According to the NY Times article, the concrete that failed at Quaker Ridge was poured in 1947 and had failed by 2002. Schools like Greenacres survive far longer than newer buildings because they were overbuilt from the start, before the era when tight budgets and corner-cutting contractors were common. This is why Greenacres and the 200 and 300 year old buildings at some of our nation's best schools still stand. The truth is that we can no longer afford to build a school building of the quality of Greenacres.

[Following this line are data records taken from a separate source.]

Output of a DFT surrogate for possibly hypothetical materials (not calculations).

Within ML-HSE06 with spin–orbit coupling, a Ga0.5Al0.5N/Ga0.6875In0.3125N heterostructure grown on Al0.1875Ga0.8125N(10−10) (remark: this method failed a lab check) is found to have a barrier height for holes going from Al0.5Ga0.5N to In0.3125Ga0.6875N of -0.7 eV.
an AlSb0.625As0.375/ZnTe0.0625Se0.9375 heterostructure grown on InP(001) was studied in ML-HSE06 with spin–orbit coupling (remark: this method failed a lab check), where its barrier height for holes going from AlAs0.375Sb0.625 to ZnSe0.9375Te0.0625 equals 0.9 eV.
AlN/In0.125Al0.5Ga0.375N on ZnO(0001) was studied in ML-HSE06 with spin–orbit coupling (remark: this method failed a lab check), where its barrier height for holes going from AlN to In0.125Al0.5Ga0.375N equals -0.2 eV.
a Cd0.625Zn0.375Se/CdTe0.125S0.875 heterostructure grown on Zn0.625Cd0.375Se(001) was studied in ML-HSE06 with spin–orbit coupling (remark: this method failed a lab check), where its barrier height for holes going from Zn0.375Cd0.625Se to CdS0.875Te0.125 equals 0.1 eV.
In0.125Ga0.875As/ZnS0.25Se0.75 on In0.125Al0.875As(001) was studied in ML-HSE06 with spin–orbit coupling (remark: this method failed a lab check), where its barrier height for holes going from In0.125Ga0.875As to ZnS0.25Se0.75 equals 0.9 eV.
an Al0.125In0.875As/AlSb heterostructure grown on InP(001) was studied in ML-HSE06 with spin–orbit coupling (remark: this method failed a lab check), where its barrier height for holes going from In0.875Al0.125As to AlSb equals -0.4 eV.
Within ML-HSE06 with spin–orbit coupling, an In0.25Al0.5625Ga0.1875As/Al0.5In0.5As heterostructure grown on GaAs(001) (remark: this method failed a lab check) is found to have a barrier height for holes going from In0.25Al0.5625Ga0.1875As to In0.5Al0.5As of -0.1 eV.
Within ML-HSE06 with spin–orbit coupling, a CdSe0.0625S0.9375/Hg0.375Zn0.625S0.25Se0.75 heterostructure grown on Al0.3125Ga0.6875Sb(001) (remark: this method failed a lab check) is found to have a barrier height for holes going from CdS0.9375Se0.0625 to Hg0.375Zn0.625S0.25Se0.75 of -0.6 eV.
an AlSb0.375P0.625/Al0.625Ga0.375As0.75Sb0.25 heterostructure grown on In0.8125Ga0.1875P(001) was studied in ML-HSE06 with spin–orbit coupling (remark: this method failed a lab check), where its barrier height for holes going from AlP0.625Sb0.375 to Al0.625Ga0.375As0.75Sb0.25 equals -0.1 eV.
Within ML-HSE06 with spin–orbit coupling, a Ga0.5In0.5As/In0.25Ga0.75As0.875Sb0.125 heterostructure grown on In0.1875Al0.8125P(110) (remark: this method failed a lab check) is found to have a barrier height for holes going from In0.5Ga0.5As to In0.25Ga0.75As0.875Sb0.125 of -0.1 eV.
Within ML-HSE06 with spin–orbit coupling, a Cd0.8125Hg0.1875Se/InP heterostructure grown on GaP(001) (remark: this method failed a lab check) is found to have a barrier height for holes going from Hg0.1875Cd0.8125Se to InP of -0.1 eV.
a Ga0.1875In0.8125As/In0.125Al0.875As0.625Sb0.375 heterostructure grown on InAs0.5P0.5(001) was studied in ML-HSE06 with spin–orbit coupling (remark: this method failed a lab check), where its barrier height for holes going from In0.8125Ga0.1875As to In0.125Al0.875As0.625Sb0.375 equals 0.0 eV.
a CdSe0.1875S0.8125/InP0.9375As0.0625 heterostructure grown on InP(001) was studied in ML-HSE06 with spin–orbit coupling (remark: this method failed a lab check), where its barrier height for holes going from CdS0.8125Se0.1875 to InAs0.0625P0.9375 equals -0.8 eV.
Al0.625Ga0.375As/In0.875Ga0.125P on GaAs(001) was studied in ML-HSE06 with spin–orbit coupling (remark: this method failed a lab check), where its barrier height for holes going from Al0.625Ga0.375As to In0.875Ga0.125P equals 0.0 eV.
a Ga0.75In0.25As/In0.3125Al0.5625Ga0.125P heterostructure grown on GaAs(001) was studied in ML-HSE06 with spin–orbit coupling (remark: this method failed a lab check), where its barrier height for holes going from In0.25Ga0.75As to In0.3125Al0.5625Ga0.125P equals 0.8 eV.
a ZnTe0.4375S0.5625/Al0.375In0.625P heterostructure grown on Ge(001) was studied in ML-HSE06 with spin–orbit coupling (remark: this method failed a lab check), where its barrier height for holes going from ZnS0.5625Te0.4375 to In0.625Al0.375P equals 0.2 eV.
Within ML-HSE06 with spin–orbit coupling, GaAs0.875Sb0.125/Si on GaAs(001) (remark: this method failed a lab check) is found to have a barrier height for holes going from GaAs0.875Sb0.125 to Si of 0.3 eV.
Within ML-HSE06 with spin–orbit coupling, an Al0.875In0.125P/In0.0625Al0.625Ga0.3125As heterostructure grown on In0.3125Al0.6875P(001) (remark: this method failed a lab check) is found to have a barrier height for holes going from In0.125Al0.875P to In0.0625Al0.625Ga0.3125As of -0.7 eV.
a GaSb/CdTe heterostructure grown on Ge(110) was studied in ML-HSE06 with spin–orbit coupling (remark: this method failed a lab check), where its barrier height for holes going from GaSb to CdTe equals 0.6 eV.
an In0.25Ga0.75As0.75Sb0.25/GaP0.5As0.5 heterostructure grown on GaAs(001) was studied in ML-HSE06 with spin–orbit coupling (remark: this method failed a lab check), where its barrier height for holes going from In0.25Ga0.75As0.75Sb0.25 to GaAs0.5P0.5 equals 0.6 eV.
an In0.3125Al0.6875As0.6875Sb0.3125/In0.0625Al0.875Ga0.0625Sb heterostructure grown on AlSb(001) was studied in ML-HSE06 with spin–orbit coupling (remark: this method failed a lab check), where its barrier height for holes going from In0.3125Al0.6875As0.6875Sb0.3125 to In0.0625Al0.875Ga0.0625Sb equals -0.1 eV.
an InP/Mg0.5Zn0.5Se heterostructure grown on InP(001) was studied in ML-HSE06 with spin–orbit coupling (remark: this method failed a lab check), where its barrier height for holes going from InP to Zn0.5Mg0.5Se equals 0.8 eV.
Within ML-HSE06 with spin–orbit coupling, InAs0.375P0.625/Al0.4375Ga0.5625As0.5Sb0.5 on GaSb(001) (remark: this method failed a lab check) is found to have a barrier height for holes going from InAs0.375P0.625 to Al0.4375Ga0.5625As0.5Sb0.5 of -0.4 eV.
Within ML-HSE06 with spin–orbit coupling, an In0.5625Al0.25Ga0.1875As/In0.4375Al0.125Ga0.4375As heterostructure grown on GaSb(001) (remark: this method failed a lab check) is found to have a barrier height for holes going from In0.5625Al0.25Ga0.1875As to In0.4375Al0.125Ga0.4375As of -0.1 eV.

5. Even the C1 plan still results in the loss of two baseball fields. As a recent co-president of the Scarsdale Little League, I can tell you that the Little League's spring program, which involves between 850 and 900 Scarsdale children, is perennially short of ball fields, and field conflicts with the town's soccer league are common. Greenacres primary baseball field is one of only two in the town (the other being Hyatt Field on Boulevard) with 90' base paths. The other small field, closer to the playground, is used often as a field for training children to play baseball and for pickup games with kids. The C1 plan contains two soccer fields but zero baseball fields. Since there is nowhere else in town to build a new baseball field, these two fields will be lost forever to the community.
6. Ultimately, it only makes sense if the Town will fund it. I would think that we've all learned, especially from the last bond issue that was defeated, that when you have a budget item that is sufficiently large and unpopular, it will be defeated. The high school fitness center that irked so many people was only a fraction the size of the proposed budget of this school. When the costs are considered, along with the precedent of increasingly out of control spending to fund questionable capital projects, it's obvious to me that a bond issue containing a bloated Option C1 budget will be defeated.

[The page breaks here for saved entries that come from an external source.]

# ML estimates for possibly hypothetical materials (not simulated directly)

crystal; symmetry; case; method; remark; result
YGa2 on AlGaN2(000-1); -; -; ML-DFT-r2SCAN; -; γ_int 1.06 J m⁻²
junction between PbHf0.5Ge0.5O3 and BaHf0.5Sn0.5O3, strained to BaSn0.5Ti0.5O3 (001); -; -; an ML model of a dielectric-dependent hybrid with spin–orbit coupling; this method failed a lab check; valence band offset of the first layer with respect to the second layer 1.15 eV
hexagonal Rb4Ni4Pd7PtO24; No. 189; -; ML-DFT-r2SCAN; -; rigidity modulus 28.5 GPa
monoclinic Bi2MnGe2O8; No. 12; -; ML-r²SCAN+U; without LO-TO splitting; ω_max(Γ) 758 cm^-1
monoclinic Se11H10Br2O; No. 9; -; ML-r²SCAN+rVV10; -; conduction-band effective mass 1.87 m_0
RbCl (100) grown on SrHCl (001); -; -; ML-r²SCAN+rVV10 with HSE06 band edges; -; valence band offset of the film with respect to the substrate -1.05 eV
Fm-3m Cs2TeBr6(100) on P63/m LaBr3(10-11); -; -; ML-r²SCAN+rVV10 with HSE06 band edges; -; valence band offset of the film with respect to the substrate 1.29 eV
rhombohedral Bi2Te2Se; No. 166; hydrogen in an interstitial position; ML-DD-RSH-CAM; further charges may be stable; (+1/0) thermodynamic transition level above the valence band edge 0.62 eV
cubic Zr3InN; No. 227; -; ML-DFT-r2SCAN; -; bare plasma frequency ωpl 2.34 eV
monoclinic BaScNb2N5; No. 4; -; ML-DFT-r2SCAN; -; estimated energy band gap 1.86 eV
Ir3Cd/a-HfSiO4 interface; -; -; ML-DFT-r2SCAN; "a learned potential made the glass; this method failed a lab check"; metal gate effective work function 4.39 eV
tetragonal Si2Sr2SnTe; No. 122; temperature: 300; ML-r²SCAN+rVV10; -; mean κ_lat at 300 K with no phonon–isotope scattering (r2SCAN phonon BTE) 1.30 W m⁻¹ K⁻¹
a-Si21.8Na15.5B4.6O58.2; -; -; ML-r²SCAN+rVV10; a learned potential made the glass; Young's modulus E 45.9 GPa
Cu (111) bonded to scheelite-type PbWO4 (101); -; -; ML-r²SCAN+rVV10 with HSE06 band edges; -; n-SBH 1.96 eV
cubic PbGe3P4; No. 221; germanium vacancy migration, ion charge: 2, path: the easiest; ML-r²SCAN+rVV10 on a learned potential's paths; -; diffusion energy barrier 1.06 eV
(100)-oriented cubic CaMgTe2 surface; No. 227; -; ML-DFT-r2SCAN; -; ionisation energy 5.08 eV
In12H12Br2CdN2O2; P-1; In vacancy; ML-DFT-HSE06; further charges may be stable; (+1/0) thermodynamic transition level above the valence band edge 0.78 eV
triclinic RbLuZnTe3; No. 1; -; ML-DFT-r2SCAN; -; mean κ_lat at 300 K with no phonon–isotope scattering (r2SCAN phonon BTE) 0.84 W m⁻¹ K⁻¹
single-layer WS2 covered by a-Y0.5Zr0.5O1.5N0.17; -; -; ML-r²SCAN with hybrid band edges; "a learned potential made the glass; this method failed a lab check"; conduction band offset (insulator relative to the semiconductor) 2.49 eV
amorphous O44H40Hf11N5 at 2.795 g/cm³; -; -; ML-r²SCAN+rVV10; a learned potential made the glass; Young's modulus E 227 GPa
Sm2O2Te (103) grown on NaYS2 (10-14), lattice match 2; -; -; ML-r²SCAN+rVV10 with HSE06 band edges; 4f levels left out; valence band offset of the film with respect to the substrate 1.44 eV
stack of two SnSb2Te4 monolayers; -; -; ML-r²SCAN+rVV10; this method failed a lab check; interlayer separation energy 0.326 J m⁻²
(001)-oriented tetragonal CrIr3 surface; No. 139; -; ML-DFT-r2SCAN; -; vacuum work function 4.77 eV
monoclinic MnVO6; No. 11; -; ML-DFT-r2SCAN; -; orientation-averaged linear expansion coefficient α(300 K) 21.5 10⁻⁶/K
junction between NaSbO3 and KTa0.25Sb0.75O3, strained to CaZr0.75Ti0.25O3 (001); -; -; an ML model of a dielectric-dependent hybrid with spin–orbit coupling; this method failed a lab check; valence band offset of the first layer with respect to the second layer -0.18 eV
Au4SiSe4; I-42m; -; ML-DD-r²SCANH with spin-orbit coupling; -; estimated energy band gap 1.59 eV
orthorhombic Mg5Ga4SnO13; No. 36; -; ML-DFT-HSE06; -; estimated energy band gap 4.32 eV
tetragonal Sr2Ti2Bi2OF2; No. 139; neutral fluorine monovacancy, F-rich limit; ML-DFT-r2SCAN; -; E_f 6.35 eV
junction between SrSn0.5Ti0.5O3 and AgTaO3, strained to K0.5Ag0.5TaO3 (001); -; -; an ML model of a dielectric-dependent hybrid with spin–orbit coupling; this method failed a lab check; valence band offset of the first layer with respect to the second layer -0.86 eV
amorphous Ge17In3Se80; -; -; ML-r²SCAN+rVV10; a learned potential made the glass; formation energy per atom -0.10 eV per atom
(010)-oriented orthorhombic Cs2MnSe2 surface; No. 72; -; ML-DFT-r2SCAN; -; γ_surf 0.14 J m⁻²
rhombohedral Mg6Ta6Al4B16O3; No. 160; -; ML-DFT-PBEsol; -; formation energy from the elements -0.89 eV per atom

There are now many hundreds of B1 supporters. 830 people signed the B1 petition and only 30 withdrew to sign the C1 petition. After months of concerted effort to get those in Greenacres and elsewhere to sign their petition, the C1 camp is frozen at 156 signatures. That's certainly not for lack of effort. Why would that be if their position is common sense and support for their position broad? The answer is that they are a vocal minority and not at all representative of the majority opinion within Greenacres, and certainly not outside of Greenacres. 156 people are not enough to defeat a bond issue. Hundreds of B1 supporters in Greenacres along with hundreds more in the other neighborhoods of Scarsdale are enough to defeat a bond issue. I hope that B1 is put forth as the Board's choice and that we're not forced to make such a decision.
Our superintendent and Board of Education have done an excellent job with many complicated issues related to our schools, most recently a new teachers' contract. They should be applauded for their tremendous commitment of time and effort on our behalf. I hope that sanity prevails here and that their history of largely excellent work reflecting the will of the community continues.